*REQUIRED WORK*
Find how many lines in the data below mention "without". Give the number only.

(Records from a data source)
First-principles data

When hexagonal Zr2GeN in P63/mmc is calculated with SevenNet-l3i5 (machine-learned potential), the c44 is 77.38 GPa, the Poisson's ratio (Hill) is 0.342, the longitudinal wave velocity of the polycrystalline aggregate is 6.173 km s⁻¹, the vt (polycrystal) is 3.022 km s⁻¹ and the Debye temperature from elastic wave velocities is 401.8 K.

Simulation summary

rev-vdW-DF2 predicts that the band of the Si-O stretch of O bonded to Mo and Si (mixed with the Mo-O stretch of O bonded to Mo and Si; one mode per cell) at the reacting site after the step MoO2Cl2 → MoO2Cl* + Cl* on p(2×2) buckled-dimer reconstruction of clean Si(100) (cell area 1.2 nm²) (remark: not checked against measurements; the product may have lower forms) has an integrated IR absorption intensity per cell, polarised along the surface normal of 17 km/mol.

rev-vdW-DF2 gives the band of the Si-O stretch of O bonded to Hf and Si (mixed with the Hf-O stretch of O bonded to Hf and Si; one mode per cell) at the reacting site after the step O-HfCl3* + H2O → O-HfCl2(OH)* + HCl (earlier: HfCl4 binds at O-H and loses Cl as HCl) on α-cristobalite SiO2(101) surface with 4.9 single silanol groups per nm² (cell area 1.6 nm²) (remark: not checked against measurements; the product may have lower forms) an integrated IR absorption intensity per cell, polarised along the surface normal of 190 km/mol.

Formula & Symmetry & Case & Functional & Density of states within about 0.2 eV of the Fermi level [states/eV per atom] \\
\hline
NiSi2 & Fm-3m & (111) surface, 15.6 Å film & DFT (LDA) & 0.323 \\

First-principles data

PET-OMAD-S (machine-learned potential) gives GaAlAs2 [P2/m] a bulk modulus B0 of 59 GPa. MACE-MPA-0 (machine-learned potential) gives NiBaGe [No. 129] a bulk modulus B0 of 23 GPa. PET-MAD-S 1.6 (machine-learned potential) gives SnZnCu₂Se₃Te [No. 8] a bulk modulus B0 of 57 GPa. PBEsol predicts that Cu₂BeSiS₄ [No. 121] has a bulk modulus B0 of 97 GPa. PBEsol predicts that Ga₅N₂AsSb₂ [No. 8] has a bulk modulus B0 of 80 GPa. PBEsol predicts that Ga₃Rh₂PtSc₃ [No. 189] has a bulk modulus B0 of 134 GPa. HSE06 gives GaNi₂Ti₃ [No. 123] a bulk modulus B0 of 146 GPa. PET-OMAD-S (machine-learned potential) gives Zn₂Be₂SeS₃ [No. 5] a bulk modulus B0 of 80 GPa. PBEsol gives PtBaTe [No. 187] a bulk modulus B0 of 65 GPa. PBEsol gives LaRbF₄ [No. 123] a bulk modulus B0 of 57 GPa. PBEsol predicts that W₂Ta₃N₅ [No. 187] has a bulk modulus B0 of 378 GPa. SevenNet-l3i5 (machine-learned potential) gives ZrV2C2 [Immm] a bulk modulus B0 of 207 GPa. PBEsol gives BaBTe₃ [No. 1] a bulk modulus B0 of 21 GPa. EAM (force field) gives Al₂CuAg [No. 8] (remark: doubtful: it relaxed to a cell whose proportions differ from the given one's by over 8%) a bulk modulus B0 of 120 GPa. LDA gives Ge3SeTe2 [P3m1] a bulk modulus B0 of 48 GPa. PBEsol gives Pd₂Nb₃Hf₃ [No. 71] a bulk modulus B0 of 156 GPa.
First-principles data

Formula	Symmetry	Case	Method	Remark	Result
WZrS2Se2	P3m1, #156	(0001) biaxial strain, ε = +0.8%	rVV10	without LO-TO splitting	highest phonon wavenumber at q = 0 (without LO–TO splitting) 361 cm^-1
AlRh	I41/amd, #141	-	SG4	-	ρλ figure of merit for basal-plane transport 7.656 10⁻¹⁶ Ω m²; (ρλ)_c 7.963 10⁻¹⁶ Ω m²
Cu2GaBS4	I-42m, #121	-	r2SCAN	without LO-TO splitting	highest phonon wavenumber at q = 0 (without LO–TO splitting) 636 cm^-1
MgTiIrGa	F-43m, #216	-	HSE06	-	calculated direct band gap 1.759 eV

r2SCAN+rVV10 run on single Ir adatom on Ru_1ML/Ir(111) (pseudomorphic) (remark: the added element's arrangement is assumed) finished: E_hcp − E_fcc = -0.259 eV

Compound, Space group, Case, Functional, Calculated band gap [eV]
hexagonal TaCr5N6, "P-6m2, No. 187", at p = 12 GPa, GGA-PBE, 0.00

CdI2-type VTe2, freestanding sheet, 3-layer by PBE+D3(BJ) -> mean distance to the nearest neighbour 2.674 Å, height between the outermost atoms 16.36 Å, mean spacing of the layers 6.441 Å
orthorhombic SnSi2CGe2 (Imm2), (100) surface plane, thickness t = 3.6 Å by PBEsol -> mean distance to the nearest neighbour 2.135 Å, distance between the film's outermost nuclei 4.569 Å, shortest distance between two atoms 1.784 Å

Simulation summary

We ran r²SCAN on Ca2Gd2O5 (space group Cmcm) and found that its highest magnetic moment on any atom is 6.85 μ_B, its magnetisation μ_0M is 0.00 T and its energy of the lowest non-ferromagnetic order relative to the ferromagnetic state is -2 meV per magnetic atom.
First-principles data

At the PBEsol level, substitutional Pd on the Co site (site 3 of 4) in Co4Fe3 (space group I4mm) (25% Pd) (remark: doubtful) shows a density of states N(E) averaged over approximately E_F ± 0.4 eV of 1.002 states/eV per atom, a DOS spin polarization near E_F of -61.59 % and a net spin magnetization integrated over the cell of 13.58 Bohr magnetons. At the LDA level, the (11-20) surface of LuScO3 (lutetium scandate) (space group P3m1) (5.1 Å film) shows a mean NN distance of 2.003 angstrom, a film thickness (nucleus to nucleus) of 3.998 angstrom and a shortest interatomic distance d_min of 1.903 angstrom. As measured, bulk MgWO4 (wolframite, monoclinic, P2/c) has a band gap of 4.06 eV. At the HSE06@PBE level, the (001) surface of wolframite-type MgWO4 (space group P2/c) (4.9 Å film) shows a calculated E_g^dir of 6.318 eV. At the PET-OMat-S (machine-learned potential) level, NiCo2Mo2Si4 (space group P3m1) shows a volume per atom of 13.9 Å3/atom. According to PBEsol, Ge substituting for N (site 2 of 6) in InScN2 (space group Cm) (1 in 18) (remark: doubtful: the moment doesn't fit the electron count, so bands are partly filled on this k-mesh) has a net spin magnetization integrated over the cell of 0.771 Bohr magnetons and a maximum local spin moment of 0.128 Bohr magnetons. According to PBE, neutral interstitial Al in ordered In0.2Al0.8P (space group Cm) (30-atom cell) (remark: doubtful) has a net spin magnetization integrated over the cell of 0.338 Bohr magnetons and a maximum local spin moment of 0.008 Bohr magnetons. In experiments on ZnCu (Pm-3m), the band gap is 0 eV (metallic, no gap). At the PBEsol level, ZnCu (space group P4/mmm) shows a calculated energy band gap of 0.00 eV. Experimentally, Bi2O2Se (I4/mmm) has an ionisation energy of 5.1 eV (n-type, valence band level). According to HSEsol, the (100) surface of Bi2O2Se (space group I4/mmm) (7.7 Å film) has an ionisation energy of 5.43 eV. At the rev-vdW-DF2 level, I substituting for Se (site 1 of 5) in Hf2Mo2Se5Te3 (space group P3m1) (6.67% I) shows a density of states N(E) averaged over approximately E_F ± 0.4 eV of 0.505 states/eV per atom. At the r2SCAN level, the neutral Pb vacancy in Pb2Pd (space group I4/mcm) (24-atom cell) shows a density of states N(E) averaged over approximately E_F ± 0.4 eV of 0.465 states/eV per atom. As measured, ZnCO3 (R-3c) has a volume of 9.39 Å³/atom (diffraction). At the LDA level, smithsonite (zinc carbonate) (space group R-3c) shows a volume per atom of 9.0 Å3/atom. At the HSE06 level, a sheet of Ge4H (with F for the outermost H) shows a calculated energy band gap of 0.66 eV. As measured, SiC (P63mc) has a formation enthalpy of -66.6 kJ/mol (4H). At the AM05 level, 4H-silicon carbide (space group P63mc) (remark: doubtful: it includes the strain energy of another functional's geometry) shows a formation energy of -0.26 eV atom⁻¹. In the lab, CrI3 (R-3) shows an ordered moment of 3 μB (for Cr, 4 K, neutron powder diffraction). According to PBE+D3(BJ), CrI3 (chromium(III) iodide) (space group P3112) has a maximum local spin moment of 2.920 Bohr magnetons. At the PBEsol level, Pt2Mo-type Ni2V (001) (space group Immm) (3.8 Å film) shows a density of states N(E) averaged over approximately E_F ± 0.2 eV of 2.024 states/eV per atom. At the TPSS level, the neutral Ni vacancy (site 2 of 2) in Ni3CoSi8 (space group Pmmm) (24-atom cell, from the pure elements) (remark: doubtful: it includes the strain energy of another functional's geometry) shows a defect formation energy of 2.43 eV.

*RESULT OF THIS TASK*
2